TEXT SHOWN
In article ,
 W5DXP  wrote:
 On Thursday, September 26, 2013 12:08:20 AM UTC-5, John S wrote:
  Very short and it is highly inductive.
  Longer is less inductive.
 
 John, the inductive reactance of an ideal shorted stub is a tangent function 
 that increases from zero at zero length up to a maximum on the Smith Chart as 
 the length approaches 1/4WL (undefined at 1/4WL). The equivalent inductance 
 is proportional to the inductive reactance so - very short and it is slightly 
 inductive (low reactance). Longer is more inductive (up to 1/4WL).
Agreed. So the inductive susceptance of a short shorted stub will be 
high, while the inductive susceptance of a longer (but less than a 
quarter wavelength) shorted stub will be low. Put that longer stub in 
parallel with a dipole a little bit shorter than a half wave long (and 
thus with a small amount of capacitive reactance and a large amount of 
capacitive susceptance) and the net result comes out capacitive. This is 
what I meant when I said that a shorted stub a bit too long to resonate 
the (too short) dipole makes the whole thing will come out capacitive, 
whereas if the stub is a bit too short for resonance, the whole thing 
will come out inductive.

TASK ITEM A
Check these statements against the text on shorted stubs. For each, answer yes or no depending on whether it agrees, and quote the words that decide it: (i) the inductive reactance of an ideal shorted stub is a tangent function; (ii) the inductive susceptance of a short shorted stub will be low; (iii) if the stub is a bit too short for resonance, the whole thing will come out capacitive.
TASK ITEM B
According to the text on shorted stubs, what is the equivalent inductance proportional to?

RECORD EXTRACTS
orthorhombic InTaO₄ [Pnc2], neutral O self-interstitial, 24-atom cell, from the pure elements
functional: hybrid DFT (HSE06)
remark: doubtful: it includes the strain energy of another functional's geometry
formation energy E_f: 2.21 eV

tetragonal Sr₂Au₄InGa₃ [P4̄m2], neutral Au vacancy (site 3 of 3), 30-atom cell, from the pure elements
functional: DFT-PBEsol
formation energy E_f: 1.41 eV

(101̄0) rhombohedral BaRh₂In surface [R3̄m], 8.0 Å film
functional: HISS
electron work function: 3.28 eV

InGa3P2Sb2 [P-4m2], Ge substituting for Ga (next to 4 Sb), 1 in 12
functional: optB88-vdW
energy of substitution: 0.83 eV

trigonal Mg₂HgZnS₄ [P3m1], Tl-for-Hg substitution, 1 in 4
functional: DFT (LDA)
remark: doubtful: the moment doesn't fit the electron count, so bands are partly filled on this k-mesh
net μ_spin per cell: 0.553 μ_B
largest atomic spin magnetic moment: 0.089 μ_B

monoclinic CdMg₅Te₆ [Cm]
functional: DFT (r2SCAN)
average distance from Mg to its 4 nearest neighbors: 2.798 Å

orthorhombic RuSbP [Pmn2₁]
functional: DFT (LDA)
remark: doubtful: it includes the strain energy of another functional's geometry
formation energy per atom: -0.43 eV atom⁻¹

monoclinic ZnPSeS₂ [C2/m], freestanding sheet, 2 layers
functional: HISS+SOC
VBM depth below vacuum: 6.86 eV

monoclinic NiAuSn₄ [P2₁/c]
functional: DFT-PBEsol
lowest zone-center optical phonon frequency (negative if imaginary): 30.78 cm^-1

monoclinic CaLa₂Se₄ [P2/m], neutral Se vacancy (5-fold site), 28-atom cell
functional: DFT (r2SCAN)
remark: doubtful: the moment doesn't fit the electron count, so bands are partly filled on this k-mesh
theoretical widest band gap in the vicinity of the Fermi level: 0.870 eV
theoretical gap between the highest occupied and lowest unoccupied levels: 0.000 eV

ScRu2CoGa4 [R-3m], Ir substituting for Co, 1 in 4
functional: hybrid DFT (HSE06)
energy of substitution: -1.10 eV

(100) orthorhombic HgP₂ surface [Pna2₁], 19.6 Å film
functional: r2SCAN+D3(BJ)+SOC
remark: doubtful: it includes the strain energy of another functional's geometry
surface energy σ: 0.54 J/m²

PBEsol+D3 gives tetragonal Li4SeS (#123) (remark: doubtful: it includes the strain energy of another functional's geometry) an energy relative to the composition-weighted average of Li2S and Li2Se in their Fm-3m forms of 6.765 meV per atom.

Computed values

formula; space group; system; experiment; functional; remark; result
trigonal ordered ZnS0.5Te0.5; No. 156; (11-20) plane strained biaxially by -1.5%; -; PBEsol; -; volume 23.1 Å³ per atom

TASK ANSWER A
(i) Yes: "the inductive reactance of an ideal shorted stub is a tangent function"
(ii) No: "the inductive susceptance of a short shorted stub will be high"
(iii) No: "if the stub is a bit too short for resonance, the whole thing will come out inductive"

TASK ANSWER B
The inductive reactance.